Certainly postwar Italy bore little or no resemblance to postwar America, but what I got from Erasurehead is a comment on the American dream. So in this way, it’s a comment on promises unfulfilled. That the promise of a family, a job, a house, a car, and a stable life is a pipe dream: the pipes in the X’s house, the radiator in the apartment, the pipe-style headboard and footboard. Recall Bill X’s comment, “I remember when this was pastoral, before the pipes.” Admittedly, my analysis is very rudimentary and cliché. Nevertheless, I think it’s borne out.
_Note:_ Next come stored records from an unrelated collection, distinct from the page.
crystal	space group	case	theory	remark	result	observed
In	Pm-3m	-	DFT (PBE)	-	N(E<sub>F</sub>) 0.564 states/eV per atom; elastic tensor component C<sub>11</sub> 72.40 GPa; elastic tensor component C<sub>12</sub> 13.66 GPa; elastic tensor component C<sub>44</sub> -5.58 GPa	-
ScAu2	I4/mmm	-	PET-OMat-S (machine-learned potential)	-	lowest optical-branch frequency at the BZ center (negative for an imaginary mode) 87.66 1/cm	-
TaCdSe<sub>2</sub>	P-6m2	-	DFT (PBE)	-	lowest optical-branch frequency at the BZ center (negative for an imaginary mode) 19.79 1/cm	-
Ba2HfPbO6	P4/mmm	-	DFT (PBE)	-	calculated E<sub>g</sub> (direct) 1.063 eV	-
FeI<sub>2</sub>	-	two-dimensional (2D) nanosheet	PET-OMat-S (machine-learned potential)	-	enthalpy of formation -0.22 eV atom⁻¹	-
GaAl<sub>3</sub>As<sub>4</sub>	Amm2	+1.2% biaxial strain in the (100) plane	PW91	-	calculated E<sub>g</sub> (direct) 0.966 eV	unstrained Ga0.25Al0.75As (alloy, F-43m): smallest direct gap 2.42 eV (300 K, Schottky barrier photoresponse)
HTaO<sub>3</sub>	R-3c	-	DFT (PBEsol)	-	mass density 8.597 g cm⁻³; avg. NN distance r<sub>NN</sub> 1.563 Å; lattice parameter a 4.645 Å; length of lattice vector c 14.26 Å; mean bond length between the H site and its 6 nearest neighbours 2.160 Å	-
Ti<sub>2</sub>RuFe	P4/mmm	-	DFT-LDA	doubtful	density of states N(E) averaged over approximately E<sub>F</sub> ± 0.2 eV 0.343 states/eV per atom	-
NbRe<sub>3</sub>S<sub>4</sub>Te<sub>4</sub>	R3m	-	r2SCAN meta-GGA	-	density of states N(E) averaged over approximately E<sub>F</sub> ± 0.4 eV 0.370 states/eV per atom	-
WTiV<sub>2</sub>O<sub>8</sub>	C2/m	+1.5% uniaxial strain along [100]	DFT (PBE)	-	volume per atom 10.7 Å³/atom	-
CaMnSnO4	Imma	+1% uniaxial strain along [100]	DFT (PBE)	-	highest spin moment of any atom 4.434 Bohr magnetons; strain energy E<sub>s</sub> 0.532 meV atom⁻¹; applied uniaxial stress (σ > 0 for tension) 1.298 GPa	-
ZnGeO<sub>3</sub> ilmenite	-	-	r2SCAN meta-GGA	-	volume per atom 9.9 Å³/atom	-
La<sub>2</sub>Co<sub>2</sub>O<sub>3</sub>Se<sub>2</sub>	I4/mmm	spins ferromagnetic	HSE06 hybrid DFT	-	net magnetization 0.67 μB per atom	-
SnGeS<sub>2</sub>	Pmn2<sub>1</sub>	-	PBEsol0	-	calculated band-gap energy 2.04 eV	-
SnSSe	-	two-dimensional (2D) nanosheet, -1.6% biaxial strain in its plane	DFT (PBEsol)	doubtful	electron affinity 5.30 eV	-
BiTiO3	Pm-3m	at 4 GPa	DFT (PBEsol)	-	density of states N(E) averaged over approximately E<sub>F</sub> ± 0.2 eV 0.439 states/eV per atom	-
rhombohedral AlBiFe2O6	R3	fixed ScBiFe2O6 cell	HSE06 hybrid DFT	-	net magnetization 0.00 μB per atom	-
BiNiSe<sub>3</sub>	C2/m	at 4.5 GPa	rVV10	-	unit cell dimension b 11.42 Å; length of lattice vector c 6.300 Å; mass density 7.418 g cm⁻³; avg. NN distance r<sub>NN</sub> 2.510 Å; mean bond length between the Bi site and its 5 nearest neighbours 2.958 Å	-
BiOBr	P4/nmm	on the lattice of BiOCl	DFT-LDA	doubtful	hole effective mass (harmonic mean over directions) 0.981 m_0	-
ZrTiO<sub>4</sub>	R-3m	at 6 GPa	DFT (PBEsol)	-	lattice parameter a 3.488 Å; length of lattice vector c 16.67 Å; mass density 5.761 g cm⁻³; avg. NN distance r<sub>NN</sub> 2.071 Å; d<sub>min</sub>(Zr–first shell) 2.151 Å; distance from zirconium to the furthest atom in its first coordination sphere 2.171 Å	ZrTiO4 (orthorhombic, Pbcn) at ambient pressure: density 5.15 g/cm³ (theoretical density from unit cell)
GeSiO4	P21	+2.25% shear strain between [001] and [010]	HSE06@PBE	-	calculated E<sub>g</sub> (direct) 5.899 eV	-
N<sub>2</sub>OCl	R-3m	-	DFT-LDA	-	enthalpy of formation 1.38 eV atom⁻¹	-
SnO	Pmn2<sub>1</sub>	-1.2% biaxial strain in the (010) plane	DFT-LDA	-	strain energy E<sub>s</sub> 1.449 meV atom⁻¹; average of the two in-plane principal stresses (tension taken as positive) -1.117 GPa	-
Mn<sub>3</sub>GaN	Pm-3m	+1.6% biaxial strain in the (001) plane	DFT (PBE)	-	calculated band-gap energy 0.00 eV	-
ReSTe	R3m	-	DFT-LDA	-	enthalpy of formation -0.17 eV atom⁻¹	-
Cu5Cl4Br	I4/mmm	-	GFN1-xTB (tight binding)	without LO-TO splitting	highest Γ-point phonon frequency 247 1/cm	-
C	-	two-dimensional (2D) nanosheet, +1.2% biaxial strain in its plane	GFN1-xTB (tight binding)	-	lowest optical-branch frequency at the BZ center (negative for an imaginary mode) 780.1 1/cm	-
Fe<sub>5</sub>Co<sub>4</sub>Pd	P4/m	-1.6% uniaxial strain along [110]	DFT (PBEsol)	-	volume per atom 11.4 Å³/atom	-
K2NiF4-type Ca<sub>2</sub>GeO<sub>4</sub>	-	at 10 GPa	HSE03	-	calculated E<sub>g</sub> (direct) 5.990 eV	-
Y<sub>2</sub>InN<sub>3</sub>	C2/m	-	rev-vdW-DF2	doubtful	electron band mass 0.19 m_0	-
Cs2Pb2Br3I3	Pmmm	-	r2SCAN meta-GGA	-	volume per atom 46.5 Å³/atom	-
cubic perovskite KPbBr<sub>3</sub>	-	-	SevenNet-l3i5 (machine-learned potential)	-	enthalpy of formation -1.29 eV atom⁻¹	-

I don’t think the basis of the film is particularly weird; indeed, I think its actually quite normal. Henry works at a boring job, lives an uneventful life, has a girlfriend, Mary X, who he doesn’t see much, and finds out she’s had his child. He meets the family and makes average conversation. It’s the space between that’s discomforting. Conversation isn’t fluffed up with non sequitors to fill the air. Who hasn’t felt strange “meeting the parents”? Mind you, we don’t all have the same eerie experience with chicken, but the meal never feels right, never tastes the same. People always look a little strange. Lynch merely stretched that sensation out—way out.
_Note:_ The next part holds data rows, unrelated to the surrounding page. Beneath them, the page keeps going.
{"compound": "BaCaBiBr (10-11)", "space_group": "R-3m, no. 166", "system": "4.5 Å film", "method": "r2SCAN+rVV10", "specific surface energy [J m⁻²]": 0.48}
{"compound": "Ba6Pt2Au", "space_group": "P-31m, no. 162", "system": "neutral Ba-site vacancy (V_{Ba}), 27-atom cell", "method": "GGA-PBEsol", "remark": "doubtful", "density of states N(E) averaged over approximately EF ± 0.4 eV [states/eV per atom]": 0.618}
{"compound": "TaVO5 (100)", "space_group": "P4/n, no. 85", "system": "6.8 Å film", "method": "MS1", "E_vac − E_CBM [eV]": 4.96}
{"compound": "Fe2Si", "space_group": "P-3m1", "system": "Ir substituting for Fe (next to 2 Fe and 6 Si), 1 in 24", "method": "GGA-PBEsol", "energy of substitution [eV]": 0.16}
{"compound": "Ti2AlC MAX phase", "method": "AM05", "density of states N(E) averaged over approximately EF ± 0.4 eV [states/eV per atom]": 0.401}
{"compound": "HgZn3S4", "space_group": "Pm", "system": "Se substituting for S (site 3 of 4), 1 in 16", "method": "HSE", "remark": "doubtful: it includes the strain energy of another functional's geometry", "energy of substitution [eV]": 0.09}
{"compound": "Pd5Al2 (001)", "space_group": "C2/c, no. 15", "system": "3.6 Å film", "method": "r2SCAN+SOC", "remark": "doubtful", "density of states N(E) averaged over approximately EF ± 0.2 eV [states/eV per atom]": 0.346}
{"compound": "PtNi3Cu2Al4 (11-20)", "space_group": "P3m1, no. 156", "system": "4.0 Å film", "method": "HSE", "electron work function [eV]": 4.58}
{"compound": "Mg2FeO4", "space_group": "I41/amd, no. 141", "system": "neutral N interstitial (N_{i}), 28-atom cell, from the pure elements", "method": "HSE", "remark": "doubtful: it includes the strain energy of another functional's geometry", "formation energy E_f [eV]": -1.40}
{"compound": "Nb2PtPd9", "space_group": "P4/mmm", "system": "In substituting for Pd (site 3 of 4), 1 in 18", "method": "MS0", "density of states N(E) averaged over approximately EF ± 0.4 eV [states/eV per atom]": 0.692}
{"compound": "Na6P2SbSe7", "space_group": "R3m", "system": "far pair", "method": "SOGGA11", "net spin magnetisation per cell [μ_B]": 0.000, "maximum local spin moment [μ_B]": 0.000}
{"compound": "TaWGe", "space_group": "P-62m, no. 189", "method": "PET-MAD-S 1.6 (machine-learned potential)", "minimum optical phonon frequency ω_min at the Γ point (imaginary modes negative) [cm^-1]": 67.87}
{"compound": "HfTiNbN3 (11-20)", "space_group": "P3m1, no. 156", "system": "4.6 Å film", "method": "r²SCAN", "average nearest-neighbour interatomic distance [angstrom]": 2.083, "distance between the top and bottom atomic planes of the slab [angstrom]": 3.174, "shortest interatomic distance [angstrom]": 2.006}
{"compound": "KZn2BO3Br2", "space_group": "R32, no. 155", "system": "neutral B-site vacancy (V_{B}), 36-atom cell", "method": "DD-r2SCANH", "calculated HOMO-LUMO energy gap ΔEHL [eV]": 2.697, "net spin magnetisation per cell [μ_B]": 3, "maximum local spin moment [μ_B]": 0.923}
{"compound": "Li2In2SiS6", "space_group": "Cc, no. 9", "method": "HSE", "calculated largest gap near EF [eV]": 3.297, "calculated HOMO-LUMO energy gap ΔEHL [eV]": 3.297, "measured": "band gap = 3.61 eV"}
{"compound": "MoAl4", "space_group": "I4/m", "system": "(100) surface, 9.8 Å film", "method": "HSE", "density of states N(E) averaged over approximately EF ± 0.2 eV [states/eV per atom]": 0.280}
{"compound": "AgCu4Zn5 (110)", "space_group": "P4/mmm, no. 123", "system": "6.0 Å film", "method": "GGA-PBEsol", "electron work function [eV]": 4.63}
{"compound": "Ba3Zn2P4 (010)", "space_group": "C2/m, no. 12", "system": "4.3 Å film", "method": "HSE", "calculated bandgap [eV]": 0.84}
{"compound": "Ta3Zr3GaBi2", "space_group": "P-62m, no. 189", "method": "MACE-MPA-0 (machine-learned potential)", "stiffness matrix element C44 [GPa]": 79.34, "highest phonon frequency at q = 0 for the cell used in the calculation [cm^-1]": 243.1, "polycrystalline Poisson's ratio ν (Hill average)": 0.311, "longitudinal wave speed cL in a polycrystal [km s⁻¹]": 3.936, "transverse sound velocity vt of the polycrystalline aggregate [km s⁻¹]": 2.063, "Debye temperature from elastic constants [K]": 249.9}
{"compound": "BaSn3", "space_group": "I4/mmm, no. 139", "method": "WC", "remark": "doubtful: it includes the strain energy of another functional's geometry", "formation energy from the elements [eV per atom]": -0.55, "measured": "BaSn3 (P63/mmc): formation enthalpy = -46.5 kcal/mol (298 K)"}
{"compound": "ordered Sn0.25Ge0.5Si0.25C", "space_group": "I-4, no. 82", "method": "LDA", "calculated bandgap [eV]": 1.59}
{"compound": "ordered CsSrP0.5As0.5", "space_group": "P4mm, no. 99", "system": "neutral Cs-site vacancy (V_{Cs}) (next to 1 P), 24-atom cell", "method": "r²SCAN", "largest displacement magnitude among host-lattice atoms [angstrom]": 0.353}
{"compound": "InSbTe2", "space_group": "R-3m", "system": "(10-10) surface, 5.1 Å film", "method": "WC", "electron work function [eV]": 4.22}
{"compound": "Ti3Ag3S8", "space_group": "R-3m, no. 166", "system": "substitutional Nb on the Ti site (Nb_{Ti}), 1 in 6", "method": "HSE", "density of states N(E) averaged over approximately EF ± 0.4 eV [states/eV per atom]": 0.186}
{"compound": "SnSi7GeC", "space_group": "Cm, no. 8", "method": "BLYP", "remark": "doubtful: it includes the strain energy of another functional's geometry", "formation energy from the elements [eV per atom]": 0.24}
{"compound": "ordered LiBa0.5Ca0.5P (11-20)", "space_group": "P-3m1, no. 164", "system": "4.4 Å film", "method": "LDA", "ionization energy [eV]": 2.79}
{"compound": "ZrTiSi4", "space_group": "Pmma", "system": "(100) surface, 5.4 Å film", "method": "HSE", "remark": "doubtful", "density of states N(E) averaged over approximately EF ± 0.2 eV [states/eV per atom]": 0.397}
{"compound": "Hf4AuS8", "space_group": "F-43m, no. 216", "method": "r²SCAN", "remark": "doubtful: it includes the strain energy of another functional's geometry", "formation energy from the elements [eV per atom]": -1.59}
{"compound": "Mg2Y3Sc", "space_group": "P4/mmm, no. 123", "method": "HLE17", "density of states N(E) averaged over approximately EF ± 0.2 eV [states/eV per atom]": 1.625}
{"compound": "Sc6InGa5", "space_group": "Immm, no. 71", "system": "neutral antisite Sc on the Ga sublattice (Sc_{Ga}) (site 1 of 3), 24-atom cell", "method": "HSE", "density of states N(E) averaged over approximately EF ± 0.4 eV [states/eV per atom]": 0.567}
{"compound": "SC16 gallium arsenide", "system": "bromine on the arsenic site, 1 in every 16 substituted", "method": "HSE", "remark": "doubtful: it includes the strain energy of another functional's geometry", "energy of substitution [eV]": 0.78}
{"compound": "Sc2Sb2SeS5", "space_group": "Pm", "method": "rVV10", "average volume per atom [Å³/atom]": 24.4}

So the new parents set up house in Henry’s dire little apartment, and we get glimpse at their child, the one Mrs. X calls “premature” and Mary says, “Doesn’t even look like a baby.” Yup. Looks pretty strange and we recoil. But think about it. How strange does it really look? Don’t most parents (usually fathers) describe their newborns as appearing “alien”? They’re wrinkly and wet and red and cry and demand and get sick… Mary’s frustration and sleep deprivation are hardly weird. Lynch just skews them thus. Makes me wonder if he was, in fact, a new dad at the time. He seemed to nail it just right.
There’s lots of other things going on in Erasurehead: the man on the planet, the pencil machine, losing one’s head, etc. But if you really think about it, David Lynch has merely given form to the various neuroses from which we all suffer, and it makes us uncomfortable. Being uncomfortable is good because it makes us squirm, which makes us move. Otherwise, we are like he morbidly fat man on the couch and become one in the same.
I highly recommend sitting through the “Stories” special feature on the DVD. Lynch has a wonderful speaking style, which is echoed in his films. His new venture, Inland Empire, did the festival circuit in 2006 and appears to have had a limited release. Hopefully, wider screenings are planned for 2007.